- [YOUR OBJECTIVE]
According to the text on the Food–Energy–Water Nexus and land space, in what year did the Land Administration Law of the People's Republic of China go into effect?

- [STUDY TEXT]
####

Although the conceptual interpretation of the Food–Energy–Water Nexus has yet to mature in recent years, its interpretation and application have long been widely accepted. Given that the term “Nexus” being used in general to denote the interactions and linkages between two or more things or systems, the Food–Energy–Water Nexus is primarily connected to research on the linkages, synergies and potential conflicts that arise from the way in which the three resources are managed [74,75]. The framework centres on the idea that conclusions drawn from ignoring the impacts of the other two resource systems will have wider consequences and that it is impossible to effectively address food, energy and water security issues in isolation [74,76]. A focus on comprehensively thinking about the trade-offs, interactions and mutual influences among the systems provides a concise expression of the “policy development with clear trade-offs between advantages and disadvantages” idea [77].

5.2. Interaction between the Food–Energy–Water Nexus and Land Space

(1)
Food security and agricultural space protection
Song and Pijanowski emphasised that the quantity and quality of agricultural land are inextricably linked to food security [78]. China’s cultivated land protection has gone through the development process of quantity protection, quantity and quality protection and the trinity protection of quantity, quality and ecology, reflecting changes in the perception of the relationship between cultivated land protection and food security. First, the Land Administration Law of the People’s Republic of China, which went into effect in 1987, explicitly stipulated the relevant provisions on the protection of cultivated land quantity, strictly controlling the occupation of cultivated land. In the 1990s, a dynamic balance system for the total amount of cultivated land was gradually established, and China formally entered the period of cultivated land quantity protection. Second, the Basic Farmland Protection Regulation was implemented in 1999 to further protect cultivated land quality and guarantee national food security [79]. With different statistical and space analysis methods, some scholars have evaluated the effectiveness of cultivated land protection policies in China. On the one hand, they have affirmed that the performance of cultivated land protection policies has reduced the loss of cultivated land resources and has controlled urban expansion. On the other hand, they have suggested that the current cultivated land protection policies are not the most effective means of achieving the food security guarantee goals [80,81,82,83].
Studies have shown that China’s agroecological efficiency is low and that it is significantly negatively correlated with agricultural inputs and agricultural support policies [84]. Issues that pose a great threat to food security include decreasing soil thickness, the organic matter content and nitrogen content of soil, increasing salinisation of cultivated land and the worsening of soil pollution caused by high production intensity and increased use of chemical fertilizers and pesticides. As a result, the central government has further emphasised strategies for protecting cultivated land in terms of quantity, quality and ecology, and it has promoted the construction of a cultivated land rehabilitation system to comprehensively manage food supply security and food safety [85]. The concept of food security has evolved from the original definition of sufficiency, stability and rights, and now involves even greater sustainability [86].
(2)

####

- [DATA SECTION]
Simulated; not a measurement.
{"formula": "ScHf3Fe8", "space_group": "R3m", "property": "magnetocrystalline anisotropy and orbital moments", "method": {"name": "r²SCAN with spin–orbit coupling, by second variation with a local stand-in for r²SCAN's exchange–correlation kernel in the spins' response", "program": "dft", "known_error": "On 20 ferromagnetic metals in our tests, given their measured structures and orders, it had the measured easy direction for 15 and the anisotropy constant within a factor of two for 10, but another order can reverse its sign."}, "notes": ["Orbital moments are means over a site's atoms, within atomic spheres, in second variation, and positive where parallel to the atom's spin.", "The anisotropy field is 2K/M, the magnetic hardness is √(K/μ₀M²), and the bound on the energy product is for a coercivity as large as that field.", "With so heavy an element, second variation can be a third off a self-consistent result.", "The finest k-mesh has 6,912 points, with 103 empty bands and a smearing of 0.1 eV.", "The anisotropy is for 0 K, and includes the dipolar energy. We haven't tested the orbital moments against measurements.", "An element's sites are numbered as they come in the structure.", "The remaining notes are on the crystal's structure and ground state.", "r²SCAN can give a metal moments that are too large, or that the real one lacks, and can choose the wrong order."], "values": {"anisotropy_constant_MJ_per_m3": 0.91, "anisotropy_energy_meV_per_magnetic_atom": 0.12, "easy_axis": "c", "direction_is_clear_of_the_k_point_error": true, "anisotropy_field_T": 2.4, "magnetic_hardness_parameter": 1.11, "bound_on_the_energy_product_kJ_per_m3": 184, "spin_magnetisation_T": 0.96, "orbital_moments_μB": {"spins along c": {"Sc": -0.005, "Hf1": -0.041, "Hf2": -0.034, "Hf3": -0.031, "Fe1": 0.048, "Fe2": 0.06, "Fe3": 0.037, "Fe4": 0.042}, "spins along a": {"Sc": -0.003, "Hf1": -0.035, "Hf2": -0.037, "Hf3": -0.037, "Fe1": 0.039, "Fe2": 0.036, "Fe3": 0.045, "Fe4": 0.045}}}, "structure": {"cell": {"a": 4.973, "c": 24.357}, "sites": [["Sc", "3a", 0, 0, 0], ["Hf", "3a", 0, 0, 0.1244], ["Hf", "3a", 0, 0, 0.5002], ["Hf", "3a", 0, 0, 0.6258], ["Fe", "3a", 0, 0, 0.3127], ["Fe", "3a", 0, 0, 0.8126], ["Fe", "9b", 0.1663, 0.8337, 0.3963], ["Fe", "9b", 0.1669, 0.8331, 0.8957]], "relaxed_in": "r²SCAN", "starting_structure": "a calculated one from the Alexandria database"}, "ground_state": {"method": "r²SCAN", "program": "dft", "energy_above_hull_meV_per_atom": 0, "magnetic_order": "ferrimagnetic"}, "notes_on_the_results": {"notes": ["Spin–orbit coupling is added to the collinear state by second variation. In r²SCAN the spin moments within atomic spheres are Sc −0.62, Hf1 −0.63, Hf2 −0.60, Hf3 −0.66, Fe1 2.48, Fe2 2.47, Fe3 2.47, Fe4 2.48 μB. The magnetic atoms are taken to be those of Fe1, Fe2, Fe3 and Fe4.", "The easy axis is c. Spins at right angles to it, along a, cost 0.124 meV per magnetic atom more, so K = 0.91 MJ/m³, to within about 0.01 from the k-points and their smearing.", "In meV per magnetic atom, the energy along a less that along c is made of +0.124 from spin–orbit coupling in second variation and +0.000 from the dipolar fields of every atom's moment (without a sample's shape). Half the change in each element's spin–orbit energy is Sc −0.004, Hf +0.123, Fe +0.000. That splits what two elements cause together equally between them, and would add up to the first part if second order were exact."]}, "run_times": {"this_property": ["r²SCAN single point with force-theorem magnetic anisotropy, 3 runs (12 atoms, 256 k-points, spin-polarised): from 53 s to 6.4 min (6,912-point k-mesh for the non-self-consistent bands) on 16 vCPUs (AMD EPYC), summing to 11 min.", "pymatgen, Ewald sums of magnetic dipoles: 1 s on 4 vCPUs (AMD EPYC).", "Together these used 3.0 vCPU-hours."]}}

####

- [ANSWER BOX]
1987